Ephesians 4:31. “Let all bitterness, and wrath, and anger, and clamour, and evil speaking, be put away from you, with all malice:”
Words mean things. I decided to look at the meaning of the words in this verse in their original Greek, and I was enlightened. The fine distinctions are important, and they cover all the bases.
Bitterness is sharpness, an acerbity of temper, ready to take offence and break out in anger. This kind of bitterness characterizes a person who is angry at a deep level, always quick to take offence and return fire with deadly accuracy in biting comments.

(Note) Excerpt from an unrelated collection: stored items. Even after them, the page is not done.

{"compound": "Ga3In5Te4Se4", "space_group": "Cm", "system": "freestanding sheet, N = 2 layers", "method": "LDA", "remark": "doubtful", "conduction band minimum below the vacuum level [eV]": 4.50}
{"compound": "Al3Sc4N7", "space_group": "Cm", "system": "neutral Sc-site vacancy (V_{Sc}) (site 2 of 4), relative to the pure elements, supercell of 42 atoms", "method": "GGA-PBEsol", "remark": "doubtful", "E_form [eV]": 8.99}
{"compound": "Ta2Mo5", "space_group": "R-3m", "method": "r2SCAN+SOC", "computed bandgap energy [eV]": 0.00}
{"compound": "Mn3Sr2As2O2 (100)", "space_group": "I4/mmm", "system": "film 3.9 angstroms in thickness", "method": "GGA-PBEsol", "surface energy γ [J/m^2]": 1.20}
{"compound": "MnLiCs2O4", "space_group": "Cmc2_1", "system": "Re dopant on a Mn site (Re_{Mn}), 1 out of 4", "method": "GW (G0W0 from r2SCAN)", "computed largest eigenvalue gap in the neighborhood of the Fermi level [eV]": 3.856, "computed gap between the highest occupied and lowest unoccupied levels [eV]": 3.856}
{"compound": "Nb4Ta2C3N3", "space_group": "P-3m1", "system": "O dopant on a N site (O_{N}) (next to 6 Ta), 1 out of 12", "method": "HSE", "substitution energy [eV]": -1.07}
{"compound": "BiMg5 (10-10)", "space_group": "R32", "system": "film 4.8 angstroms in thickness", "method": "GGA-PBEsol", "surface energy γ [J/m^2]": 0.64}
{"compound": "Hf2PdNi3Al2", "space_group": "P3m1", "system": "(11-20) surface, 4.1 Å film", "method": "HSE", "average DOS within approximately ±0.2 eV of the Fermi level [states/eV per atom]": 0.544}
{"compound": "Ni3V", "space_group": "P6_3/mmc", "method": "r²SCAN", "mean atomic volume [Å³ per atom]": 10.9, "observed": "Ni3V (I4/mmm): volume = 11.14 Å³/atom (diffraction)"}
{"compound": "Sn2Pt9Sb", "space_group": "P4/mmm", "method": "r2SCAN+SOC", "average DOS within approximately ±0.4 eV of the Fermi level [states/eV per atom]": 0.411}
{"compound": "SnMgC2O6", "space_group": "R-3", "system": "neutral O-site vacancy (V_{O}), calculated in a cell of 40 atoms", "method": "HSE", "computed largest eigenvalue gap in the neighborhood of the Fermi level [eV]": 3.804, "computed gap between the highest occupied and lowest unoccupied levels [eV]": 3.804}
{"compound": "CoTiSi", "space_group": "P-62m", "system": "Ag dopant on a Co site (Ag_{Co}), 1 out of 9", "method": "LDA", "average DOS within approximately ±0.4 eV of the Fermi level [states/eV per atom]": 0.756}
{"compound": "Zn4Mg8Sr", "space_group": "C2/m", "system": "neutral Mg interstitial (Mg_{i}), calculated in a cell of 26 atoms", "method": "mBEEF", "average DOS within approximately ±0.4 eV of the Fermi level [states/eV per atom]": 0.344}
{"compound": "ZrLaTe3 (100)", "space_group": "C2/m", "system": "film 12.6 angstroms in thickness", "method": "r2SCAN+SOC", "work function φ [eV]": 3.79}
{"compound": "AuV2S4", "space_group": "Imm2", "method": "r²SCAN", "remark": "doubtful: two programs disagree under PBEsol", "extinction coefficient k at 589 nm": 2.435}
{"compound": "Nb6PtGe", "space_group": "Pm-3", "system": "neutral Nb-on-Ge antisite, 32-atom cell, from the pure elements", "method": "SOGGA11", "remark": "doubtful: it includes the strain energy of another functional's geometry", "E_form [eV]": 0.67}
{"compound": "GaCrSe3", "space_group": "P2_1/m", "system": "freestanding sheet, 1-layer slab", "method": "HISS", "IP [eV]": 6.26}
{"compound": "AlSc2YC", "space_group": "P4/mmm", "method": "r²SCAN", "remark": "doubtful: the average over energy may be far from the value at the Fermi level itself, and can even change the other way", "average DOS within approximately ±0.4 eV of the Fermi level [states/eV per atom]": 0.294}
{"compound": "scheelite-type SrMoO4", "space_group": "I41/a", "method": "LDA", "ΔHf [eV atom⁻¹]": -2.96, "observed": "formation enthalpy = -370.3 kcal/mol, or -2.676 eV/atom (298 K)"}
{"compound": "TiO2 (001)", "space_group": "Pnma", "system": "film 13.6 angstroms in thickness", "method": "r²SCAN", "conduction band minimum below the vacuum level [eV]": 3.87, "observed": "TiO2 (phase not stated): electron affinity = 4.1 eV"}
{"compound": "SnAuSb (001)", "space_group": "Pbca", "system": "film 19.7 angstroms in thickness", "method": "r²SCAN", "work function φ [eV]": 4.76}
{"compound": "Mg2HfCu9", "space_group": "R-3m", "system": "Pt substituting for Cu (site 1 of 3), 1 in 36", "method": "HISS", "average DOS within approximately ±0.4 eV of the Fermi level [states/eV per atom]": 0.374}
{"compound": "D019 Ir3Mo (10-10)", "system": "film 14.2 angstroms in thickness", "method": "LDA", "average DOS within approximately ±0.2 eV of the Fermi level [states/eV per atom]": 0.783}
{"compound": "CuRu2O6", "space_group": "P4_2/mnm", "system": "neutral H interstitial (H_{i}), relative to the pure elements, supercell of 36 atoms", "method": "PET-OMAD-S (machine-learned potential)", "E_form [eV]": -1.00}
{"compound": "NbBiBa2O6", "space_group": "C2/m", "method": "r²SCAN", "mean atomic volume [Å³ per atom]": 15.8}
{"compound": "Ca4SrS5", "space_group": "C2/m", "system": "neutral S-site vacancy (V_{S}) (next to 5 Ca and 1 Sr), calculated in a cell of 30 atoms", "method": "r²SCAN", "computed largest eigenvalue gap in the neighborhood of the Fermi level [eV]": 2.341, "computed gap between the highest occupied and lowest unoccupied levels [eV]": 0.421}
{"compound": "ZnCd2Te3", "space_group": "Cc", "method": "HSE", "ΔHf [eV atom⁻¹]": -0.59}
{"compound": "K2NiF4-type ZrBa2O4", "system": "Ag dopant on a Zr site (Ag_{Zr}), 1 out of 5", "method": "WC", "remark": "doubtful: it includes the strain energy of another functional's geometry", "substitution energy [eV]": 11.45}
{"compound": "SrGe2Br6", "space_group": "C2/m", "method": "LDA", "remark": "doubtful: it includes the strain energy of another functional's geometry", "ΔHf [eV atom⁻¹]": -1.35}
{"compound": "Y6AsN2S2 (110)", "space_group": "C2/m", "system": "film 10.6 angstroms in thickness", "method": "r2SCAN+D3(BJ)", "work function φ [eV]": 2.78}
{"compound": "AlIn2NAs2 (100)", "space_group": "I-4m2", "system": "film 4.0 angstroms in thickness", "method": "optPBE-vdW", "computed direct gap Eg,dir [eV]": 0.442}
{"compound": "Rb2CoO3", "space_group": "Cmce", "method": "r²SCAN", "remark": "not the ground state; doubtful", "mean atomic volume [Å³ per atom]": 19.0}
Calculated properties

HISS predicts that an N-Si2 dangling bond near the polar GaN/Si₃N₄ interfaces (5.5 Å into the amorphous Si3N4 from interface 1, the Ga face, (0001), of GaN against Si3N4, total charge 0, reaction: N• + H2 → N-H + H) (remark: one path at one site in one model; an end point may not be fully relaxed; the path dips below its end; not checked against measurements) has an energy of the final state relative to the neutral dangling bond alone and H2 in the gas of 0.02 eV.
r²SCAN gives an O atom (bonded to 1 In, 1 Ga and 1 Zn at 1.84 to 2.14 Å) in amorphous InGaZnO₄ generated with a cooling rate of 270 K/ps (defect-free, melt-quenched sample 4) (remark: such values missed their lab check; a learned potential made the glass) a quadrupole coupling C_Q of ¹⁷O of 4.11 MHz and a field-gradient asymmetry η of 0.18.
r2SCAN on r2SCAN+rVV10 geometries predicts that a C atom (bonded to H and 2 C; one of 5 alike) of intact adsorbed benzaldehyde on a-Al₂O₃ with OH coverage of 7.2 nm⁻² (surface coverage 0.90 nm⁻²) (remark: one small patch, and a learned potential made the glass; the surface is metastable, as it has a lower form; less sure, as electrons probably drifted into a level that the hole pulls down) has a Bader charge of C (with the core hole, counting its charge) of -1.22 e and an adsorbate's gain of Bader electrons with the core hole (which overstates the charge transfer) of 0.10.
ωB97M-V//ωB97X-D3(BJ) gives the gas-phase dissociative electron attachment e⁻ + AlCl2(dmae) → AlCl(dmae) + Cl⁻ (dmae: 2-dimethylaminoethoxo) (remark: not checked against measurements) a thermochemical threshold energy at 0 K of 1.95 eV.
transition-state theory on optB88-vdW//r2SCAN+rVV10 predicts that the reaction Ge-H* + SiH3Cl → Ge-SiH2Cl* + H2 on H-passivated Ge(100)-2×1 with each dimer atom bonded to one H (1.28 nm² supercell, gas pressure 10 Pa) (remark: r2SCAN+rVV10 missed its lab check on sticking probabilities; with estimated vibrations) has a log10 of the net rate per site in s⁻¹, ignoring competing reactions (150 °C) of -18.3, a log10 of the net rate per site in s⁻¹, ignoring competing reactions (250 °C) of -14.6, a log10 of the net rate per site in s⁻¹, ignoring competing reactions (350 °C) of -12.1 and a log10 of the net rate per site in s⁻¹, ignoring competing reactions (450 °C) of -10.2.
r2SCAN ΔSCF on r2SCAN+rVV10 geometries predicts that an O atom (bonded to H and C, and to Al of the surface) of intact adsorbed MeOH on clean (111) surface of aluminum (surface coverage 0.91 nm⁻²) (remark: not checked against measurements) has a core-level O 1s binding-energy shift (relative to O bonded to H and C in gaseous MeOH, after adding the adsorbate-free surface's work function) of -0.86 eV, an initial-state part of the O 1s shift (relative to O bonded to H and C in gaseous MeOH, after adding the adsorbate-free surface's work function) of 2.65 eV and a final-state (screening) part of the O 1s shift (relative to O bonded to H and C in gaseous MeOH, after adding the adsorbate-free surface's work function) of -3.51 eV.
HSE06 on r2SCAN+rVV10 geometries predicts that a freestanding (001)-oriented Hf₀.₅Zr₀.₅O₂ thin film 6 cation layers thick, cut from the ferroelectric orthorhombic Pca2_1 phase (polar axis: c, cation order: alternating Hf/Zr planes, cell: 1×2 (53 Å²), adsorbates per cell: 1 OH⁻ (positive face) and 1 H⁺ (negative face)) (remark: not checked against measurements) has an energy of the crystal that it was cut from relative to the bulk monoclinic (P21/c) phase of 67.1 meV per cation.
RPBE//rev-vdW-DF2 predicts that the C₆H₆/Rh(111) adsorption system (remark: the same calculation in rev-vdW-DF2 missed its lab check; some starts fell apart, so it may be short-lived) has an adsorption energy (negative if bound) of -0.61 eV and a formation energy (against CH4(g) and H2(g)) of 6.39 eV.
ωB97M(2)//ωB97M-V gives the gas-phase reaction InCl2(NEtMe) → InCl2(NHMe) + C2H4 (remark: not checked against measurements) an activation enthalpy at 298 K (one step) of 276.9 kJ/mol.
PBE0-D3(BJ)//ωB97X-D3(BJ) predicts that the gas-phase electron–AlCl₂(AsH₃) collision process yielding the AlCl(AsH₃)⁺ fragment ion, a neutral Cl atom and 2 free electrons (remark: not checked against measurements) has a thermochemical threshold energy at 0 K of 11.00 eV.
HSE06 on r2SCAN geometries predicts that Be-substituted InP (F-43m, 3.7% Be occupancy on the In site, 7.3×10²⁰ cm⁻³) (neutral dopants in a periodic supercell, lattice constants fixed at the undoped r2SCAN+rVV10 values, without SOC) (remark: this method missed its lab check) has a rise of the absorption edge of 0.369 eV, an optical effective mass of the holes of 0.507 m_e and a unscreened plasma energy of 1.41 eV.
harmonic transition-state theory on RPBE//rev-vdW-DF2 predicts that BH₃(ads) → BH₂(ads) + H(ads) on Mo(110) at a (CH₃)₃CN precoverage of 2.9 nm⁻² (1.75 nm² of surface per periodic cell) (remark: the barrier may be too high, as the path starts above the reactants' lowest state) has a log10 of the forward rate constant in s⁻¹ (200 °C) of 11.2, a log10 of the forward rate constant in s⁻¹ (300 °C) of 11.6, a log10 of the forward rate constant in s⁻¹ (400 °C) of 12.0 and a log10 of the backward rate constant in s⁻¹ (300 °C, per site at unit coverages) of 7.9.
r2SCAN+rVV10 predicts that one Ru atom on free-standing pristine monolayer InSe (remark: this method missed its lab check) has a binding energy (at its deepest site, against the free atom, positive if bound) of 4.61 eV and an energy relative to bulk Ru (at its deepest site) of 2.06 eV.
ωB97M-V//ωB97X-D3(BJ) gives gas-phase HfCl₄⁺ production via e⁻ + HfCl₄(NH₃) → HfCl₄⁺ + NH₃ + 2e⁻ (remark: not checked against measurements) a thermochemical threshold energy at 0 K of 12.40 eV.
r2SCAN+rVV10 predicts that wurtzite-structure ZnO with 4.17% of its cation sites occupied by Sr (fully relaxed, single Zn₄₆Sr₂O₄₈ SQS) has a volume per cation site of 23.95 Å³, a c/a ratio of 1.605 and a mean internal parameter u of 0.3808.
rev-vdW-DF2 on r2SCAN+rVV10 geometries predicts that one CH4 molecule in non-crystalline SiCN hydrogenated to 21 at.% H (cell formula Si₄₆N₃₂C₂₆H₂₈) (min.-energy site, 1 cell, d(center–nearest atom) = 2.19 Å in pristine glass, min. contact d(H···H) = 2.01 Å) (remark: not checked against measurements; the glass is a bond-switching model; for the intact gas, which may also react with the glass) has a solution energy (from the free gas, negative if bound) of -0.37 eV.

Rage and anger: Passionate outbursts, and the deeper anger of which it is at once effect and cause. Anger creates more anger, and becomes its own driving force until the person who harbors it has no other way of expressing himself.
Clamour: The loud fury of the first burst of wrath. This is the tsunami that roars in and destroys everything in its path. It is the tornado that comes unexpectedly, sounding like a nothing you’ve ever heard before. It’s scary and violent, and should never characterize a believer.
Evil speaking: This is the more settled and deliberate anger that follows the clamorous outburst. We’re hearing a lot of this during the primary election circus.
Malice: Evil- mindedness or malignity—the general disposition which is the opposite of goodness, graciousness, and sympathy. Malice accompanies bitterness, rage, anger, clamour, and evil-speaking. All of it needs to be removed, taken off, put away from the heart of a believer.